Film screenings on Friday and Saturday, then cabaret party concludes festiva
For folks who love music, today’s Prescott Film Festival movie, “The Song of Sway Lake,” begins at 4 p.m. Friday, June 15, in the Performing Arts Center at Yavapai College.
The film is about a record collector who commits suicide, leaving the collection to his son who shares the notion that “preserving records preserves art and beauty so it can live on.” The son, together with a new friend from Russia, steal a rare and priceless 78 rpm vinyl record.
Director Ari Gold said at an interview at the Idyllild Film Festival after being asked why someone should see this film, “It’s got the best soundtrack since 1942.”
The accompanying short film, “And Guest,” is the second short filmmaker Maxime Brulein brings to the Prescott Film Festival. He appears after the movie to answer questions.
Later Friday at 7 p.m. “Ol’ Max Evans: The First Thousand Years” shows. This documentary is based on the book of the same name, and includes “Evans telling his stories of Hollywood, studio executives, ranching, publishing houses, brawls with Hollywood friends, such as director Sam Peckinpah, spiritual encounters with animals, and tales of the changing West,” the film’s website states.
Acclaimed actors Sam Elliott and Peter Coyote lend their voices to the film. Director Lorene Mills and Paul Barns are scheduled to attend. Max Evans wrote “The Rounders,” and the 1965 film, starring Henry Fonda, will be shown at 9 p.m., free to the public, in the college’s outdoor pavillion, located between Buildings 3 and 4. The film was shot in Yavapai County.
“The Rounders has some scenes involving women that simply ‘wouldn’t fly’ in today’s society,” said Helen Stephenson, festival founder and executive director. “But I feel it’s a look back at what the ‘norm’ was – especially in the way women were treated. With that as a starting point, it illustrates how far we have come.”
Saturday morning starts with “Stories about Amazing Humans: 4 Short Films,” at 10 a.m. The executive producer of “Bud’s Odyssey” (also Bud’s daughter), Jennifer Kingsbury, is scheduled to attend. The film is about the Epic WWII survival story of 1st Lt. Robert “Bud” Kingsbury.

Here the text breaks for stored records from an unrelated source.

Calculations on a 2D slab of In₂Sb₄Se₄Te₅ with optB88-vdW yield a calculated largest energy gap near the Fermi level of 0.380 eV and a calculated gap between the highest occupied and lowest unoccupied levels of 0.380 eV.
With DFT (r2SCAN), we obtain for the Ga₂ZnAu₂(0001) surface (P3̄m1) (t_film = 5.3 Å) a mean nearest-neighbor separation of 2.622 Å, a slab thickness d between the centres of the outermost atoms of 3.210 Å and a shortest interatomic contact of 2.568 Å.
Calculations on Al₃AuNi₄ (P4/mmm) with DFT (LDA) yield a density of states within about 0.4 eV of the Fermi energy of 0.478 states/eV per atom.
Calculations on Mn substituting for Ti (6-fold site) in Ti3Ni4Si4 (C2/m) (1 in 9) with DFT (PBEsol) yield a substitution energy of 1.96 eV.
With DFT (PBEsol), we obtain for the Pd₅Rh(101) surface (P4/mmm) (t_film = 10.6 Å) a work function Φ of 4.95 eV.
With r2SCAN+D3(BJ)-ATM, we obtain for an In dopant on a Ge site (4-fold site) in Ir₄ScSr₂Ge₃ (P4̄m2) (1/12 substitution) a density of states within about 0.4 eV of the Fermi energy of 0.356 states/eV per atom.
Calculations on the Zn₃S₂Se(110) surface (Cmc2₁) (t_film = 3.8 Å) with r2SCAN+SOC yield a surface energy per unit area of 0.37 J/m^2.
Calculations on a Pb dopant on a Sb site in a sheet of ScSbSe₃ (1/4 substitution) with DFT (r2SCAN) (remark: doubtful) yield a work function Φ of 6.05 eV.
With PET-OMAD-S (machine-learned potential), we obtain for S substituting for Sb (site 2 of 4) in GaAl7As4Sb4 (R3m) (1 in 12) a substitution energy of -0.79 eV.
With hybrid DFT (HSE06), we obtain for spinel ZnGa2O4 (Fd-3m) a calculated largest energy gap near the Fermi level of 4.391 eV and a calculated gap between the highest occupied and lowest unoccupied levels of 4.391 eV.
With AM05, we obtain for the (010) surface of HfIn2 (Cmmm) (6.7 Å film) (remark: doubtful: it includes the strain energy of another functional's geometry) a surface energy per unit area of 1.39 J/m^2.
With hybrid DFT (HSE06), we obtain for the (100) surface of CuNiO2 (C2/m) (7.2 Å film) (remark: doubtful: this k-mesh is coarse for a metal) a CBM depth below vacuum of 3.26 eV.
With DFT (r2SCAN), we obtain for a Mn dopant on an As site in niobium arsenide (NbAs) (I4₁md) (1/18 substitution) (remark: doubtful: the moment doesn't fit the electron count, so bands are partly filled on this k-mesh) a total magnetization of the cell of 3.49 μB and a largest on-site spin moment of 3.719 μB.
Calculations on Ti2Ru3BiAs (Cm) with DFT (PBEsol) yield a calculated band gap Eg of 0.20 eV.
With HISS, we obtain for a neutral vacancy on the Nb sublattice in WNbGe₂Si₂ (P4mm) (supercell size: 24 atoms) a density of states within about 0.4 eV of the Fermi energy of 0.265 states/eV per atom.
Calculations on GaInMgTe₄ (I4̄) with hybrid DFT (HSE06) yield a calculated largest energy gap near the Fermi level of 2.146 eV and a calculated gap between the highest occupied and lowest unoccupied levels of 2.146 eV.
Calculations on an Au dopant on a Si site in triiron silicide (Fe₃Si) (Fm3̄m) (1/8 substitution) with PET-OMat-S (machine-learned potential) yield a substitution energy of 2.74 eV.
With hybrid DFT (HSE06), we obtain for the Pd₂AsSe(001) surface (P2₁/c) (t_film = 14.2 Å) a density of states within about 0.2 eV of the Fermi energy of 0.344 states/eV per atom.
Calculations on a neutral Se antisite on the S site in W₂SSeTe₂ (P3m1) (supercell size: 24 atoms) with GW (G0W0@r2SCAN) yield a calculated largest energy gap near the Fermi level of 0.820 eV and a calculated gap between the highest occupied and lowest unoccupied levels of 0.820 eV.
Calculations on the Rh₅Ta₄Mg(110) surface (P4/mmm) (t_film = 8.2 Å) with DFT (PBEsol) yield a work function Φ of 4.58 eV.
Calculations on a neutral vacancy on the Pd sublattice (site 5 of 5) in Au₃Pd₁₂Mo (P4/mmm) (supercell size: 32 atoms) with DFT (LDA) yield a density of states within about 0.4 eV of the Fermi energy of 1.113 states/eV per atom.
With DFT (r2SCAN), we obtain for a neutral Rh antisite on the Al site in Al₂CoRh (Fm3̄m) (32-atom cell, μi = μi(pure element)) a formation energy E_f of 2.77 eV.
With HISS, we obtain for the (110) surface of Ba2HgAsBi (Cmc21) (9.2 Å film) a calculated min. direct gap of 1.111 eV.
With r2SCAN+D3(BJ)+SOC, we obtain for the Zn₂SnRb₂Te₄(010) surface (C2/m) (t_film = 8.9 Å) (remark: doubtful: it includes the strain energy of another functional's geometry) a surface energy per unit area of 0.35 J/m^2.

“My Indiana Muse,” a story about artist Robert Townsend, whose purchase of an old carousel of family slides from eBay changes his artistic path. The artist Robert Townsend is scheduled to attend.
A South African film, “Bram Fischer: An Act of Defiance,” will show at 1 p.m. The drama/thriller “The Zim” is the short film. At 4 p.m., “Liyana,” a documentary feature made in Swaziland, shows along with the short film, “The Driver is Red,” set in 1960 Argentina.
The closing night film, “The Pretend One,” is accompanied by the short film, “Tea Time with Mr. Patterson.” In the first, the adult daughter of an Australian cotton farmer has an imaginary friend that is threatened by a real-life friend. The fight becomes real when the imaginary friend falls in love with the other man.
Director Tony Prescott will Skype in after the screening for a question-and-answer session. Included in the price of this final movie of the festival is a cabaret party catered by El Gato Azul. The party follows Prescott’s Skype appearance.
“We’re looking forward to another great weekend,” Stephenson said.